## PhoenixFire 3 years ago Double Integrals Find the volume of the solid $$z=(x^2 + y^2)-1$$ between the two plates z=0 and z=1 I'm not sure how to start. I've graphed the solid, but that hasn't helped me figure out what limits to use.

1. e.mccormick

The limits would be the z axis change.

2. e.mccormick

Then you rotate around y, with a floating radius of x.

3. e.mccormick

That would be one way to do it.

4. anonymous

Is that z = x^2 + y^2 - 1? @PhoenixFire

5. PhoenixFire

Yeah, I don't know why they put the ( ) there. it's the same as $z=x^2+y^2-1$

6. e.mccormick

It would be a shift on the z axis. You can still reduce it to a single axis problem, which was what I was thinking of.

7. PhoenixFire

@e.mccormick I'm not quite sure how you would do that.

8. e.mccormick

Or I think you can... hehe. I have been known to be wrong!

9. PhoenixFire

@Hoa Yes! Give us some direction if you know how to do it.

10. e.mccormick

@Hoa Please do, I am checking my statement! And I may be completely off here.

11. anonymous

lol hoa dont bring real analysis into integrals confusing!

12. PhoenixFire

@Hoa I think polar coordinates might be the way to do this.

13. anonymous

no, i'm still studying this

14. anonymous

im just a chess player lol :D but okay let's see...

15. anonymous

polar coords okay?

16. anonymous

it looks less menacing that way $\large z = r^2 - 1$

17. PhoenixFire

Maybe it is a triple integral. I thought it would be double.

18. anonymous

guys u still there?

19. PhoenixFire

Yup, just looking through my textbook to see if maybe it is a Triple. But keep going with your solution

20. anonymous

i dont have one. :(

21. anonymous

maybe it does have to be in triple integrals...

22. PhoenixFire

No I actually do not have answers. It's part of my assignment. We haven't learned triple integrals yet, so maybe I'm getting ahead of myself.

23. PhoenixFire

Alright guys, thanks for trying. I'm going to close this question and do some research into it. I'll come back and ask again in a few days if it's not sorted.

24. anonymous

i have an idea

25. anonymous

how about $\Large \int\limits_{\theta = 0}^{2\pi}\int\limits_{r=1}^{\sqrt 2}(r^2-1) \ rdrd\theta$

26. anonymous

if r goes from 1 to square root of 2, then z would go from 0 to 1.

27. anonymous

im sorry i didn't see besides you probably deleted it

28. anonymous

yes we meet lol hi im Kevin Nguyen and you are...?

29. anonymous

30. anonymous

no i dont speak tieng viet

31. anonymous

you gave one, i gave it again only wait for his reaction are you a high school student?

32. anonymous

big brother/sister lol

33. anonymous

dont know what that means

34. anonymous

maybe I will you better not have cussed at me tho lol

35. anonymous

No.
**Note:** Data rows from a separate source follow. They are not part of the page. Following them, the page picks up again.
Machine-learning estimates for known or invented materials (not simulated directly).

ML-DFT (r2SCAN) run on ZrZn2/InP(001) Schottky contact finished: interface energy = -0.2 J m-2
ML-DFT (r2SCAN) run on VPd2 on InGaP2(001) finished: interface energy = -0.1 J m-2
ML-DFT (r2SCAN) run on MoB/β-Ga2O3(-201) Schottky contact finished: interface energy = 1.8 J m-2
ML-DFT (r2SCAN) run on ReSi/6H-SiC(000-1) Schottky contact finished: interface energy = 1.9 J m-2
ML-DFT (r2SCAN) run on AuPb2/GaN(0001) Schottky contact finished: interface energy = 1.5 J m-2
ML-DFT (r2SCAN) run on NiGe/BAs(001) Schottky contact finished: interface energy = 1.1 J m-2
ML-DFT (r2SCAN) run on VN/GaSb(001) Schottky contact finished: interface energy = 0.8 J m-2
ML-DFT (r2SCAN) run on ZrSi/AlGaN2(0001) Schottky contact finished: interface energy = 0.9 J m-2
cubic Os6CrSn (Pm-3); ML-DFT (r2SCAN); degree of transport spin polarisation 6 %
trigonal RuNi5 (P31m); ML-DFT (r2SCAN); degree of transport spin polarisation 13 %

Formula & Space group & Method & Remark & Result \\
\hline
Sc2Ni2GeB2AsRh6 & P1 & ML-r2SCAN & - & compression modulus 202 GPa \\
Zr$_2$(CN$_2$)F$_6$ & #127 & ML-r2SCAN & without LO-TO splitting & highest phonon wavenumber at q = 0 (without LO–TO splitting) 2264 cm^-1 \\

Neural-network predictions

[ML-r2SCAN with HSE06 band edges] TiIn2O5 [Pnma], H_{i} (remark: further charges may be stable): donor ionization energy (+1/0) = 0.0 eV
[ML-hybrid DFT (HSE06)] RbSbTe3 [C2/m], V_{Te} (remark: further charges may be stable): donor ionization energy (+1/0) = 0.6 eV
[ML-r2SCAN with HSE06 band edges] Ta7BiO19 [P-6c2], W_{Ta} (remark: further charges may be stable): donor ionization energy (+1/0) = 1.1 eV
[ML-r2SCAN with HSE06 band edges] Ga2SiSe [I-42d], Si_{i} (remark: further charges may be stable): donor ionization energy (+1/0) = 1.0 eV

Values estimated by a neural network (not simulated directly):

Pa2OF8 (space group C2/m)
functional: ML-HSE06 hybrid DFT
high-frequency dielectric constant ε∞: 2.70

V3F (space group P4/mmm)
functional: ML-r2SCAN meta-GGA
free-carrier plasma frequency: 4.33 eV

ScCu2Al4 (space group I4/mmm)
functional: ML-r2SCAN meta-GGA
predicted bandgap: 0.00 eV

AlAs/Ga0.75In0.25As heterojunction, (001) orientation, at the in-plane lattice constant of GaAs
functional: ML-HSE06+SOC
remark: this method failed a lab check
conduction band offset ΔEc (positive if lower in AlAs): -0.34 eV

SrAg7Au8F32 (space group I422)
functional: ML-PBE0
predicted bandgap: 0.16 eV

Rb2TeSe3 (space group P213), vacant selenium site, growth conditions giving the lowest defect formation energy
functional: ML-r2SCAN with HSE06 band edges
remark: further charges may be stable
formation energy (EF = Eg/2): 0.89 eV

Sc5La4S (space group I4/m)
functional: ML-r2SCAN+rVV10
G-modulus: 24.5 GPa

amorphous zirconium-tantalum-aluminum (60 at.% Zr, 32 at.% Ta and 8 at.% Al)
functional: ML-r2SCAN meta-GGA
remark: a learned potential made the glass
formation energy: 0.10 eV/atom

Al0.3125Ga0.6875As0.875P0.125/GaAs on InP(001)
functional: ML-HSE06+SOC
remark: this method failed a lab check
valence band offset ΔEv (positive if lower in GaAs): -0.19 eV

Nb2O4(CO3) (space group P-1), (10-1) surface plane, from the bulk band edges
functional: ML-HSE06 hybrid DFT
ionisation energy: 9.18 eV

largely disordered LaSr gate on a-ZrO2, with 7 interfacial O atoms per nm²
functional: ML-r2SCAN meta-GGA
remark: a learned potential made the glass; this method failed a lab check
effective metal work function: 3.48 eV

Ba2YSi3O8 (space group P4/mmm)
functional: ML-r2SCAN+U
bulk elastic modulus: 110 GPa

Approximate values from a learned model for known or invented materials (not first-principles results)

LaTi$_{2}$C$_{3}$(0001) surface (space group P$\bar{3}$m1, #164) | ML-r2SCAN meta-GGA | surface energy per unit area 1.18 J/m²
La$_{2}$PdZn$_{3}$Ga$_{4}$ (space group P$\bar{4}$m2, #115) | ML-HSE06 hybrid DFT | predicted E$_{g}$ 0.00 eV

Learned estimates of DFT results:

At the ML-r2SCAN meta-GGA level, tetragonal Mn<sub>4</sub>V<sub>5</sub>Ga<sub>17</sub>CoPd<sub>2</sub> (I-4m2) shows an average interband ε₂ between 800 and 2500 nm of 35.9. At the ML-r2SCAN meta-GGA level, cubic Ir<sub>2</sub>HfSn (Fm-3m) shows an average interband ε₂ between 800 and 2500 nm of 20.4. According to ML-r2SCAN meta-GGA, LaZr2ZnCr6Sn2 (R-3) has an average interband ε₂ between 800 and 2500 nm of 29.4. According to ML-r2SCAN meta-GGA, cubic MgPdAgRh (F-43m) has an average interband ε₂ between 800 and 2500 nm of 28.3. According to ML-r2SCAN meta-GGA, Cu2MoMnB4 (Pmm2) has an average interband ε₂ between 800 and 2500 nm of 34.8. At the ML-r2SCAN+rVV10 level, Mn7CoTe24 (Pmma) shows an average interband ε₂ between 800 and 2500 nm of 25.5. At the ML-r2SCAN meta-GGA level, ScAl2Ge2 (I4/mmm) shows an average interband ε₂ between 800 and 2500 nm of 32.0. According to ML-r2SCAN meta-GGA, tetragonal CaLa<sub>2</sub>Cu (P4/mmm) has an average interband ε₂ between 800 and 2500 nm of 36.3. At the ML-r2SCAN meta-GGA level, orthorhombic Zr<sub>2</sub>AuC (Cmcm) shows an average interband ε₂ between 800 and 2500 nm of 28.7. At the ML-r2SCAN meta-GGA level, tetragonal TiZr<sub>4</sub>Zn<sub>2</sub>Ge (P4/mmm) shows an average interband ε₂ between 800 and 2500 nm of 40.4. According to ML-r2SCAN meta-GGA, Ta4CN (C2/m) has an average interband ε₂ between 800 and 2500 nm of 24.0. At the ML-r2SCAN meta-GGA level, orthorhombic HfThZrTa<sub>14</sub>Fe (Cmmm) shows an average interband ε₂ between 800 and 2500 nm of 49.4. According to ML-r2SCAN meta-GGA, VTiZr2 (F-43m) has an average interband ε₂ between 800 and 2500 nm of 33.9. At the ML-r2SCAN+rVV10 level, monoclinic Zr<sub>4</sub>PTe<sub>4</sub> (C2/m) shows an average interband ε₂ between 800 and 2500 nm of 13.8. According to ML-r2SCAN meta-GGA, hexagonal ScCu<sub>3</sub>Zn<sub>2</sub> (P6<sub>3</sub>/mmc) has an average interband ε₂ between 800 and 2500 nm of 43.6. At the ML-r2SCAN meta-GGA level, monoclinic MnSn<sub>2</sub>Te<sub>3</sub>Pt<sub>10</sub> (C2/c) shows an average interband ε₂ between 800 and 2500 nm of 45.1.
{"compound": "ZnGa₂O₄ (110)/AlGaN₂ (100) [wurtzite (11-20)] stack", "method": "ML-r²SCAN+rVV10 with HSE06 band edges", "E_v(film) - E_v(substrate) [eV]": -1.21}
{"compound": "AgInSe2", "space_group": "I-42d", "method": "ML-r²SCAN", "electronic part of the relative permittivity at the r²SCAN level": 8.5}
{"compound": "FeVF₅", "space_group": "P4₂/mnm", "method": "ML-r²SCAN+U", "hole effective mass [m_0]": 15.0}
{"compound": "film of BaPd (010) on CdO (100)", "method": "ML-r²SCAN+rVV10 with HSE06 band edges", "remark": "this method failed a lab check", "n-type barrier height [eV]": -0.96}
{"compound": "CsGaGe₂O₆", "space_group": "C2/c", "system": "(110) surface", "method": "ML-r²SCAN", "ionisation energy [eV]": 6.58}
{"compound": "amorphous Al55La40Ti5 oxide", "method": "ML-r²SCAN", "remark": "a learned potential made the glass", "energy of formation (E_form) [eV per atom]": -3.38}
{"compound": "Ba₃Nb₂O₈ (01-12)/YNiSb (110) stack", "method": "ML-r²SCAN+rVV10 with HSE06 band edges", "E_v(film) - E_v(substrate) [eV]": -4.53}
{"compound": "CdCr₄Se₈", "space_group": "F-43m", "system": "(100) surface", "method": "ML-r²SCAN", "surface energy per unit area [J/m²]": 0.33}
{"compound": "Cs₃Li₁₁Ca₂Te₆O₃", "space_group": "P2₁/c", "method": "ML-r²SCAN+rVV10", "static k value": 10.0}
{"compound": "amorphous Si52Ca29Ba19 oxide", "method": "ML-r²SCAN+rVV10", "remark": "a learned potential made the glass", "mass density (ρ) [g/cm^3]": 3.39}
{"compound": "As₁₄Ge₁₅Se₇₁ glass", "method": "ML-r²SCAN+D3", "remark": "a learned potential made the glass", "energy of formation (E_form) [eV per atom]": -0.08}
{"compound": "SrRhPtGe₂", "space_group": "P2₁/c", "system": "(30-2) surface", "method": "ML-r²SCAN+rVV10", "electron work function [eV]": 3.77}
{"compound": "Ge₄₇In₂₉Se₂₄ glass", "method": "ML-r²SCAN+rVV10", "remark": "a learned potential made the glass", "formation energy relative to the pure elements [eV per atom]": -0.13}
{"compound": "Te₀.₇₁Zn₀.₂Si₀.₀₉O₁.₈ glass", "method": "ML-r²SCAN+rVV10", "remark": "a learned potential made the glass", "mass density (ρ) [g/cm^3]": 5.29}
{"compound": "Al₂TeSe₅", "space_group": "P1", "method": "ML-r²SCAN+rVV10, without spin-orbit coupling, over all directions", "electron effective mass [m_0]": 0.67}
{"compound": "Li₂TaNbO₄", "space_group": "Pmma", "system": "Li vacancy (VLi)", "method": "an ML model of the study of a defect (r²SCAN+rVV10, against HSE06's band edges)", "remark": "further charges may be stable", "ΔE_f of the defect at midgap under optimal growth conditions for its formation [eV]": -0.55}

| compound | space group | theory | result |
|---|---|---|---|
| Ta₂PtP₆ | C2/m, no. 12 | ML-r2SCAN+rVV10 | Debye temperature T_D 453 K |
| ScCoPt₃ | Pm3̄m, no. 221 | ML-DFT (r2SCAN) | bare intraband plasma frequency ħω_p 4.07 eV |
| Sc₃Te₂S₂ | C2/m, no. 12 | ML-DFT (PBEsol) | DOS at E_F 0.377 per eV per atom |
| PdCuB | P2/m, no. 10 | ML-DFT (r2SCAN) | average imaginary part of the interband relative permittivity (800–2500 nm) 23.1 |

Estimates, from a fitted model

# ML-estimated volume per atom [Å³]; ML-estimated shear modulus μ [GPa]
NaP2H3C2O3: 12.5 9.9
Tb2BaO4: 15.9 61
CuK2HS4: 23 10.6
BaTi4Cu3O12: 10.6 95
BaAs(SiO3)2: 14.3 35.3
Na2H2SeO5 (#4): 12.4 14.7
ZnBa: 35 12.9
Rb2Ti2Si3HgO12: 13.6 50
MnH4Au3S6N: 17.7 11.4
MgPH5Ge6O3: 15.8 18.4
In7B4: 17.6 31.7
Er2K3Br9 (#167): 34 7.8
Sn3C2 (P-4c2): 18.8 60
TbAgSb: 24 36.9
LaMnCrPb3O8: 14.1 45.1
YbPdSn: 22 32.1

Output of a DFT surrogate for possibly hypothetical materials:

Sc4Pd2Tc (001) surface (P4/mmm, #123)
functional: ML-r2SCAN meta-GGA
surface energy σ: 1.22 J/m²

I'm a college freshman.

36. PhoenixFire

@zugzwang That will give me the region |dw:1367636348171:dw| Right? Which isn't what we want. |dw:1367636411100:dw| This has to be a triple integral. I'll see if I understand it next week when we do triple integral.

37. anonymous

then I gots no clue sorry :)

38. anonymous

wait, why does it have to be straight? it's not gonna be straight, it's an elliptic paraboloid for heavens sakes

39. PhoenixFire

Can I not find the area of this and then rotate it around Z from 0 -> 2pi? |dw:1367636933452:dw|

40. anonymous

that works too

41. anonymous

but yeah, it's not gonna be straight

42. anonymous

the straight (like a cone) graph would be $\large z = r$or $\large z = \sqrt{x^2+y^2}$

43. PhoenixFire

Yeah, it's definitely not going to be straight.